Whether you’ve just moved into your first home or the house of your dreams, it’s not complete until you have chosen the right fixtures to fill it full of light.

To accomplish this, it helps greatly to consult a good lighting professional. Some homeowners believe that they will save money at a large chain- or bargain-store. You may be surprised to learn that a good lighting center staffed with knowledgeable professionals offers competitive prices, combined with the excellent advice that only experienced staff can give.

Because of the dazzling variety of lighting options available, it also helps to become familiar with the three basic styles of lighting fixtures and the effects they will produce.
Being able to describe your goals as “traditional,” “transitional,” or “contemporary” will move you quickly to making decisions that suit your home best.

Almost anyone can guess at least a few elements of “traditional” lighting: chandeliers, ceiling fixtures, wall sconces. There are two main questions to be answered when choosing “traditional” lighting—“what tradition?” and “how traditional?”

Perhaps you wish to follow the architectural style of your house closely: Colonial lighting will lead you in one direction, while Victorian leads in another. Pulling a strict “traditional” look together may well involve some research into the period and visits to antique stores as well as the lighting center.

Traditional” lighting is usually produced by companies that have researched materials and manufacturing methods of the period. Some fixtures are copied directly from historic originals. Lines and details definitely hark back to earlier times, and there is a stylistic coherence from piece to piece.

“How traditional” is a question that only you can answer. You may prefer strong suggestions of a particular period or culture without strict line-for-line adherence to style. Rather than your home “being of” a specific period, you would like it to “feel like” it. Your large enclosed porch reminds you of your grandmother’s house, and you want the porch to “feel” as comfortable and welcoming as hers did. For other rooms, you may want another look entirely.

The mahogany dining room furniture insists on something crystal to keep it from darkening the room excessively. Again, “traditional” lighting may be just what you need to bring the room together, and you finally have the perfect reason to look at historically-accurate crystal chandeliers.

Then again, some houses and decors suggest that all rooms need a uniting factor. In a situation like this, “transitional” lighting is worth exploring. “Transitional” pieces gently suggest certain styles or periods without insisting on them. This is the style equally deserving of the names “classic” or “eclectic.”

Those two words may seem to contradict each other—how can something be a “classic” and yet the “eclectic” product of many styles? “Transitional” lighting accomplishes that by taking the best from a variety of styles and uniting them in a single piece. A good “transitional” lighting fixture reminds you of many things, yet stands on its own, never so assertively that it cannot be combined with other styles of lighting.

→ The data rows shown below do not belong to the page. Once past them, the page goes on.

{"compound": "CaAlAsO", "space_group": "P63mc", "system": "(11-20) surface, 3.9 Å film", "method": "GGA-PBEsol", "VBM depth below vacuum [eV]": 4.85}
{"compound": "AlB2-type ZrB2", "space_group": "P6/mmm", "system": "Ru substituting for Zr, 1 in 8", "method": "GGA-PBEsol", "density of states within about 0.4 eV of the Fermi energy [states/eV per atom]": 0.232}
{"compound": "vanadium nickel silicide VNiSi", "space_group": "Pnma", "system": "(100) facet, 8.9 Å film", "method": "GGA-PBEsol", "average nearest-neighbor distance ⟨dNN⟩ [angstrom]": 2.313, "film thickness t from the outermost nuclear positions [angstrom]": 8.586, "smallest interatomic separation [angstrom]": 2.216}
{"compound": "CdHgSeTe", "space_group": "P3m1", "system": "neutral Te-on-Cd antisite (next to 4 Se), 32-atom cell, from the pure elements", "method": "MACE-MPA-0 (machine-learned potential)", "formation energy E_f [eV]": 1.95}
{"compound": "(100)-oriented Ga2 Mg1 N4 Si1 surface", "space_group": "I-42m", "system": "9.1 Å film", "method": "r²SCAN", "specific surface energy [J m-2]": 3.50}
{"compound": "Ge7 Se7 Sn1 Te1", "space_group": "Pmm2", "method": "HSE06", "theoretical widest gap in the density of states around EF [eV]": 0.261, "theoretical E_gap (HOMO-LUMO) [eV]": 0.261}
{"compound": "intermetallic Nb2VAu", "space_group": "P4/mmm", "method": "HSE06", "formation energy [eV per atom]": -0.07}
{"compound": "Zr3VIn2C2", "space_group": "P3m1", "method": "MACE-MPA-0 (machine-learned potential)", "lowest optical-branch frequency at the BZ center (negative for an imaginary mode) [cm⁻¹]": 57.69}
{"compound": "Rb2MnSe2", "space_group": "Ibam", "system": "neutral Rb vacancy, 30-atom cell", "method": "HSE06", "remark": "not the ground state", "theoretical widest gap in the density of states around EF [eV]": 2.271, "theoretical E_gap (HOMO-LUMO) [eV]": 0.087, "total magnetization of the cell [μB]": 29, "maximum site-projected spin moment [μB]": 4.464}
{"compound": "(11-20)-oriented intermetallic Sc4Pt2AuAg surface", "space_group": "R-3m", "system": "11.7 Å film", "method": "LDA", "density of states within about 0.2 eV of the Fermi energy [states/eV per atom]": 0.764}
{"compound": "SrRh2SiGe", "space_group": "P4/nmm", "system": "(110) surface, 4.2 Å film", "method": "HSE06", "remark": "doubtful: it includes the strain energy of another functional's geometry", "specific surface energy [J m-2]": 1.10}
{"compound": "vanadium disilicide", "space_group": "P3212", "system": "lead atom occupying a vanadium lattice site, 1 in 9", "method": "HSE03+SOC", "density of states within about 0.4 eV of the Fermi energy [states/eV per atom]": 0.347}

Contemporary” lighting styles suit many situations—the perfect choice for a high-tech kitchen or the definition needed in a room that possesses little of its own. Its reinterpretations of “lamp,” “ceiling fixture,” and “wall-fixture” are best approached with an open mind and a sense of humor. A huge three-armed floor-lamp swoops across a substantial space and yet provides excellent reading-light.

Color becomes an integral part of lighting, not just the choice of a shade. The best “contemporary” lighting makes a strong statement and, like a toddler, can take over the room if allowed. Allowed a strong role in décor, however, it brings strength and coherence to a room, along with a hip, edgy feel of “fun.”